The Last Empress: Madame Chiang Kai-Shek and the Birth of Modern China by Hannah Pakula - review by Jonathan Fenby

Jonathan Fenby

‘God’s Masterpiece’?

The Last Empress: Madame Chiang Kai-Shek and the Birth of Modern China

By

Weidenfeld & Nicolson 787pp £27.50
 

For a traditionally male-dominated society, China has had its fair share of powerful women who rose to the top, albeit thanks to their husbands. Under the Tang dynasty, Wu Zetian, who lived from 625 to 705, had herself proclaimed emperor after disposing of rivals. From the 1860s to her death in 1908, the Dowager Empress, Cixi, was the dominant figure at the Manchu court of the Qing dynasty. In our own time Madame Mao, Jiang Qing, drove on the Gang of Four during the Cultural Revolution, reportedly seeing herself as a born-again Wu, and crashing to earth only after the death of her husband.

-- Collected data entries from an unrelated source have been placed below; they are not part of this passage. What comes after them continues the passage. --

DFT results

compound, space group, theory, V/N [Å³ per atom], expt.
Cl1 O3 Rb1 U1, "P21/m, monoclinic", r²SCAN+rVV10, 20.5, "volume 20.88 Å³/atom (296 K, diffraction)"
Cs1 O5 Pb1 Ta1, "C2/m, monoclinic", r2SCAN, 17.4, -
Ge1 Pt1 Rh1, "Pnma, orthorhombic", r2SCAN, 14.6, -
Ca2CO4, Pnma, HSE06, 10.5, volume 9.22 Å³/atom (diffraction)
Ag1 H2 Rb1, "I-42d, tetragonal", r2SCAN, 17.5, -
Ge1 Mn2, "F-43m, cubic", r2SCAN, 16.5, -
K2ZrF6, I4/mmm, HSE06, 24.0, K2ZrF6 (Cmcm): volume 14.46 Å³/atom (diffraction)
AlMoO3, P63/mmc, r²SCAN+U, 10.6, -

First-principles data

GGA-PBEsol predicts that neutral V_C in zirconium carbosulfide MAX phase (space group No. 194) (32-atom cell, from the pure elements) has a defect formation enthalpy ΔHf of 3.05 eV.

GGA-PBEsol gives the (110) surface of MnFe2Ni3 (space group Pmmm) (6.1 Å film) an avg. NN distance rNN of 2.424 Å, a film thickness measured between the outermost atomic centers of 4.459 Å and a min. internuclear distance of 2.379 Å.

PET-OMAD-S (machine-learned potential) gives wurtzite GaN (space group P63mc) an E_form of -0.61 eV per atom. Measurements on GaN (P63mc) find a formation enthalpy of -130 kJ/mol (a quantity whose measured values have been debated).

PBE+D3(BJ) predicts that neutral V_Hf in Hf2ZrS6 (space group No. 164) (36-atom cell) (remark: doubtful: the moment doesn't fit the electron count, so bands are partly filled on this k-mesh) has a total magnetic moment per cell of 1.75 μ_B and a maximum atom-resolved spin moment of 0.174 μ_B.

First-principles data

## ZrSnGeSi3N8 (#160), uniaxial ε_[0001] = +2.4%, ε⊥ = 0
DFT (PBEsol) results
direction-averaged hole mass mh (harmonic mean): 0.341 m_0
strain energy: 6.132 meV per atom
uniaxial stress (tension positive): 7.619 GPa

## Ba2PbSnO6 (barium lead tin oxide) (#123), [110] axis strained uniaxially by +1%
DFT (PBEsol) results
strain energy: 0.904 meV per atom
uniaxial stress (tension positive): 2.140 GPa

## ordered In0.5Ga0.5S0.25Se0.75 (#156), at p = 1 GPa
PET-MAD-S 1.6+D3(BJ) (machine-learned potential) results
volume per atom: 25.2 Å³ per atom

## ordered Ge0.25Si0.75O2 (#65)
DFT (PBE) results
direction-averaged hole mass mh (harmonic mean): 1.311 m_0

## ordered Hf0.4Zr0.6S2, ultrathin sheet, +1.2% in-plane biaxial strain
DFT (PBE) results
ionization potential: 6.52 eV

## SrCo2O3 (strontium cobalt oxide) (#65), FM spin arrangement
DFT (PBE) results
volume per atom: 13.4 Å³ per atom

## CdMnO2 (cadmium manganese oxide) (#166), +1.5% (0001) biaxial strain
MACE-MPA-0 (machine-learned potential) results
remark: not the ground state
strain energy: 4.478 meV per atom
half-trace of the in-plane stress tensor (compression negative): 3.673 GPa

## niobium diselenide, ultrathin sheet, -2.4% in-plane uniaxial strain perpendicular to the shortest lattice vector
DFT (PBEsol) results
electronic density of states near the Fermi level (within about 0.2 eV): 0.860 states/eV per atom
strain energy: 5.126 meV per atom
σ2D (uniaxial, tensile positive): -1.935 N/m

## Cd2SSe (P4/mmm), -1.6% uniaxial strain along [001]
MACE-MPA-0 (machine-learned potential) results
strain energy: 1.602 meV per atom
uniaxial stress (tension positive): -1.455 GPa

## LiPbCr2F9 (lithium lead chromium fluoride) (#15)
PBE+U results
theoretical gap between occupied and unoccupied bands at the sampled k-points (may overestimate the band gap, reported as 0 below 0.1 eV): 3.23 eV

## Mn2GaAl2Ge (manganese gallium aluminum germanide) (#99)
PET-OMat-S (machine-learned potential) results
formation enthalpy: -0.21 eV atom⁻¹

## Pb3TiZr2O9 (lead titanium zirconium oxide) (#65), at p = 12 GPa
DFT-LDA results
remark: doubtful
direction-averaged hole mass mh (harmonic mean): 0.398 m_0

## Ta2Mo2O11 (tantalum molybdenum oxide) (#166), [11-20] axis strained uniaxially by +0.75%
PET-OMat-S+D3(BJ) (machine-learned potential) results
volume per atom: 15.7 Å³ per atom

## tantalum arsenide (#109), +1.6% (001) biaxial strain
r2SCAN meta-GGA results
strain energy: 9.027 meV per atom
half-trace of the in-plane stress tensor (compression negative): 5.143 GPa

## HfNbGe4 (hafnium niobium germanide) (#22), +3% (001) biaxial strain
SCAN results
electronic density of states near the Fermi level (within about 0.2 eV): 0.319 states/eV per atom

## VSn3S8 (vanadium tin sulfide) (#10)
PBE+D3(BJ) results
formation enthalpy: -0.57 eV atom⁻¹

## A15 Ti3Ir
MACE-MPA-0 (machine-learned potential) results
volume per atom: 15.4 Å³ per atom
measured: volume = 15.71 Å³/atom (diffraction)

## HfZrCN (R3m)
DFT (PBEsol) results
lattice parameter along the a axis: 3.241 Å
lattice constant c: 15.89 Å
crystal density: 10.20 g/cm3
avg. NN distance rNN: 2.281 Å
shortest Zr nearest-neighbour distance: 2.299 Å
maximum distance from Zr to its first-shell neighbors: 2.318 Å

## HfZrMoN3 (hafnium zirconium molybdenum nitride) (#44)
MACE-MPA-0 (machine-learned potential) results
volume per atom: 12.0 Å³ per atom

## NaTl (Fd-3m), +1% biaxial strain in the (110) plane
DFT (PBEsol) results
electronic density of states near the Fermi level (within about 0.2 eV): 0.425 states/eV per atom
Fermi-surface average of vF: 6.490 10⁵ m/s

## stannite copper zinc germanium selenide (#121)
DFT (PBEsol) results
VRH shear modulus G: 28.58 GPa
Hill Young's modulus EH: 75.44 GPa
C11: 93.40 GPa
C12: 57.19 GPa
C13: 58.36 GPa
C33: 93.08 GPa

## ordered GeS0.5Se0.5 (#6)
r2SCAN+rVV10 results
volume per atom: 22.5 Å³ per atom

## W2S3Se, sheet, +0.5% uniaxial strain in its plane, at right angles to a shortest lattice vector
HSE06 hybrid DFT results
theoretical minimum direct band gap: 2.422 eV

## ordered In0.5Al0.5As0.5Sb0.5 (#6)
DFT (PBE) results
formation enthalpy: -0.22 eV atom⁻¹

{"formula": "monoclinic zirconium dioxide", "case": "(F_O–v_O) defect complex, O site (4 × Zr, 2.15–2.27 Å) + O site (3 × Zr, 2.05–2.16 Å), q = +1", "xc": "r2SCAN meta-GGA", "atoms-in-molecules (AIM) charge of one zirconium atom 1.6 Å from the defect's center [e]": 2.32, "Bader charge of one O atom 2.4 Å from the defect center (lower value of the 2 types at that distance) [e]": -1.37, "partial charge q from Bader analysis of one O atom 2.4 Å away from the defect center, the higher in signed value of 2 types there [e]": -1.31, "atoms-in-molecules (AIM) charge of one oxygen atom 2.5 Å from the defect's center [e]": -1.31, "atoms-in-molecules (AIM) charge of one zirconium atom 2.7 Å from the defect's center [e]": 2.52, "atoms-in-molecules (AIM) charge of one zirconium atom 2.9 Å from the defect's center [e]": 2.68}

| formula | space group | system | method | remark | result |
|---|---|---|---|---|---|
| ScZrTiRu3 | P4mm, No. 99 | partner: MgO(001) | r2SCAN+rVV10 | - | adhesion energy per unit area on MgO(001) at the r²SCAN+rVV10 level 2.55 J/m^2 |
| film of ZrGe2 (010) [Cmcm] on LiBr (100) [Fm-3m] | - | - | r2SCAN+rVV10 | this method failed a lab check: work of separation | separation work 0.912 J/m^2 |
| film of BaMgF4 (010) [Cmc2_1] on Ba3Nb2O8 (01-12) [R-3m] | - | - | r2SCAN+rVV10 | - | separation work 0.940 J/m^2; minimum interfacial distance 2.54 angstrom; interface dipole potential 0.375 eV |
| ZnF2 (100) [P4_2/mnm]/AlInP2 (100) [P-4m2] [zincblende (110)] heterointerface, lattice match 2 | - | - | r2SCAN+rVV10 with HSE06 band edges | - | hole barrier from ZnF2 into AlInP2 -5.08 eV; electron barrier from AlInP2 into ZnF2 -1.11 eV |
| I4/mmm In(001) on Pnnm NiSb2(101) | - | - | r2SCAN+rVV10 | - | separation work 1.17 J/m^2; minimum interfacial distance 2.64 angstrom; contact potential Vc -0.831 eV |
| film of In (110) [I4/mmm] on B6O (01-12) [R-3m] | - | - | r2SCAN+rVV10 | - | minimum interfacial distance 2.26 angstrom; interface dipole potential -0.734 eV |
| film of MgI2 (0001) [P-3m1] on RbSmSe2 (0001) [R-3m] | - | - | r2SCAN+rVV10 | - | separation work 0.151 J/m^2; minimum interfacial distance 3.84 angstrom; interface dipole potential 0.723 eV |
| junction between Hg0.6875Zn0.3125Se0.125Te0.875 and Hg0.375Cd0.625S0.25Te0.75 (substrate: CdTe(001)) | - | - | HSE06 + spin-orbit coupling | - | electron barrier from Hg0.6875Zn0.3125Se0.125Te0.875 into Hg0.375Cd0.625S0.25Te0.75 0.211 eV; hole barrier from Hg0.6875Zn0.3125Se0.125Te0.875 into Hg0.375Cd0.625S0.25Te0.75 0.215 eV; calculated Eg(Hg0.6875Zn0.3125Se0.125Te0.875) 0.0683 eV; calculated Eg(Hg0.375Cd0.625S0.25Te0.75) 0.495 eV |
| CaF2 (111) [Fm-3m]/BaCO3 (100) [Pnma] heterointerface | - | - | r2SCAN+rVV10 with HSE06 band edges | - | hole barrier from CaF2 into BaCO3 -2.28 eV; electron barrier from BaCO3 into CaF2 0.943 eV |
| MgZr3N | Pm-3m | (100) surface | r2SCAN+rVV10 | - | E_surf 1.82 J/m^2 |
| BaSnO3 (110) [Pm-3m]/As2Se3 (010) [P2_1/c] heterointerface, lattice match 2 | - | - | r2SCAN+rVV10 with HSE06 band edges | - | hole barrier from BaSnO3 into As2Se3 -2.07 eV; electron barrier from As2Se3 into BaSnO3 -1.45 eV |
| Fm-3m NaBr(100) on P-42m AgIn5Se8(001) | - | - | r2SCAN+rVV10 with HSE06 band edges | - | hole barrier from NaBr into AgIn5Se8 -1.03 eV; electron barrier from AgIn5Se8 into NaBr 3.12 eV |
| CaI2 (0001) [P-3m1]/GeO2 (101) [P4_2/mnm] heterointerface | - | - | r2SCAN+rVV10 with HSE06 band edges | - | hole barrier from CaI2 into GeO2 1.76 eV; electron barrier from GeO2 into CaI2 2.28 eV |
| film of IrO2 (101) [P4_2/mnm] on ZrO2 (110) [P2_1/c] | - | - | r2SCAN+rVV10 | this method failed a lab check: work of separation | separation work 1.61 J/m^2 |
| SrSe (100) [Fm-3m]/Ca4As2O (001) [I4/mmm] heterointerface | - | - | r2SCAN+rVV10 with HSE06 band edges | - | hole barrier from SrSe into Ca4As2O -1.17 eV; electron barrier from Ca4As2O into SrSe -0.0926 eV |
| TaOs4Al3 | Pmma, No. 51 | - | DFT-r2SCAN | - | shear modulus of elasticity 139 GPa; Young's modulus 355 GPa |
| PbBrF (001) [P4/nmm]/PbTe (100) [Fm-3m] heterointerface | - | - | r2SCAN+rVV10 with HSE06 band edges | - | hole barrier from PbBrF into PbTe -3.13 eV; electron barrier from PbTe into PbBrF -0.251 eV |
| KF (100) [Fm-3m]/HfO2 (001) [P4_2/nmc] heterointerface | - | - | r2SCAN+rVV10 with HSE06 band edges | - | hole barrier from KF into HfO2 -0.175 eV; electron barrier from HfO2 into KF 1.92 eV |
| film of Mo3B2 (201) [P4/mbm] on AlSb (110) [F-43m] | - | - | r2SCAN+rVV10 | - | minimum interfacial distance 2.19 angstrom; interface dipole potential 0.287 eV |
| Fm-3m KH(110) on P-43m Cu3NbS4(110), fit 2 | - | - | r2SCAN+rVV10 | - | minimum interfacial distance 1.51 angstrom |
| N in the Cu matrix (T = 600 K) | - | - | DFT-r2SCAN | - | grain-boundary segregation free energy ΔG_seg -0.605 eV; E_seg at the most stable site -0.872 eV; volume misfit of the solute atom 9.88 Å³ |
| film of RuAl (100) [Pm-3m] on SrSnO3 (010) [Pnma] | - | - | r2SCAN+rVV10 | this method failed a lab check: work of separation | separation work 2.91 J/m^2 |
| film of PbF2 (110) [Fm-3m] on ZnTe (110) [F-43m] | - | - | r2SCAN+rVV10 | - | separation work 0.626 J/m^2; minimum interfacial distance 1.97 angstrom; interface dipole potential -1.31 eV |
| TaVCr | P4_122, No. 91 | - | DFT-PBEsol | - | enthalpy of formation -0.18 eV per atom |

Calculated properties

* ScCa2IO6 in R3, #146: PBEsol static k value 69.6
* Cu2SiS2Te in Imm2, #44, at 12 GPa: PBEsol (remark: doubtful) static k value 12.3
* K2CsBr3 in Immm, #71, at 4 GPa: PBEsol static k value 4.7
* Sc2AgAsSe2 in I-4m2, #119, +3% uniaxial strain along [100]: r²SCAN static k value 10.2
* CaSr5O6 in C2/m, #12: PBEsol static k value 20.7
* Mg2CdZnTe4 in P-4m2, +1% biaxial strain in the (110) plane: PBEsol static k value 9.8
* RbCsGeBr4 in I4mm, #107, -1% biaxial strain in the (110) plane: PBEsol (remark: doubtful) static k value 28.2
* wurtzite beryllium monoxide in P63mc, #186, +1% uniaxial strain along [1-100]: r²SCAN static k value 7.0 [expt.: unstrained BeO (P63mc): static permittivity = 6.8 (99.5% BeO ceramic)]
* Mg3CdS4 in P-43m: PBEsol static k value 7.3
* YLa3O4F4 in I4mm, #107: PBEsol static k value 15.1
* V2ScYO8 in I-4, #82, -0.75% biaxial strain in the (001) plane: r²SCAN static k value 19.9
* Zn3CdSeTe3 in R3m, #160, at 2 GPa: r2SCAN+D3(BJ) static k value 9.8
* Zn5CdSTe3Se2 in Cm, #8: PBEsol (remark: doubtful) static k value 11.0
* 2H-copper aluminum dioxide, -1.2% biaxial strain in the (11-20) plane: r2SCAN+D3(BJ)-ATM static k value 8.9 [expt.: unstrained CuAlO2 (R-3m): static permittivity = 5.5 (single crystal, along c, polarized infrared reflectance)]
* RbNa2SbO4 in I-42m, +3% biaxial strain in the (001) plane: r2SCAN+D3(BJ) static k value 6.6
* Ba2HFI2 in P-4m2, #115, -0.8% uniaxial strain along [110]: r²SCAN static k value 9.2
* Ag2CdI4 (silver tetraiodocadmate) in I-42m, #121, +1.2% biaxial strain in the (100) plane: r²SCAN static k value 6.4
* HfRb2Br6 in I4/m, #87: PBEsol static k value 8.6
* ScSr2SbO6 in C2/m, #12: r²SCAN static k value 19.8 [expt.: ScSr2SbO6 (tetragonal): static permittivity = 12.5 (at 1 MHz)]
* Al3In2As3P2 in R3m, #160, +1% biaxial strain in the (0001) plane, other dimensions held: r²SCAN static k value 11.4
* CaTa2O6 (calcium metatantalate) in C2/m, #12: r2SCAN+D3(BJ)-ATM static k value 12.6 [expt.: CaTa2O6 (phase not stated): static permittivity = 21.2 (ceramic, microwave frequency)]
* CdZn2BeSe4 in P-42m, #111: PBEsol static k value 10.1
* CdRuBaH6 in Cm, #8: r²SCAN static k value 17.8
* ZrMo2O8 (zirconium(IV) molybdate) in Pmn21, #31, -2% uniaxial strain along [001]: r²SCAN static k value 11.6
* CaRb2Cl2I2 in I4/mmm, #139, +2% biaxial strain in the (001) plane, other dimensions held: r²SCAN static k value 8.0
* ZrCa6Se8 in Fm-3m, #225, at 2 GPa: PBEsol static k value 13.3
* Li9NTe3 in Pm-3m: PBEsol static k value 11.3
* C2Br4S2 in P21/c: r2SCAN+D3(BJ) static k value 4.3
* CdZn4S3Te2 in P1, #1: r²SCAN static k value 10.0
* ZnCdMgSe3 in P1, #1: r²SCAN static k value 8.6
* SnCdNa2S4 in I-4, #82: r²SCAN static k value 7.2
* YAlO3 (yttrium monoaluminate) in Pmc21, #26: PBEsol static k value 14.0 [expt.: YAlO3 (Pnma): static permittivity = 16 (300 K, at 10 GHz)]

She ended up committing suicide in prison.

The subject of Hannah Pakula’s exhaustive biography was in a different mode. While Wu and Cixi both began as concubines and Madame Mao made her way from minor film roles in 1930s Shanghai to power through Chairman Mao’s bed, Soong Meiling was born into a wealthy cosmopolitan world.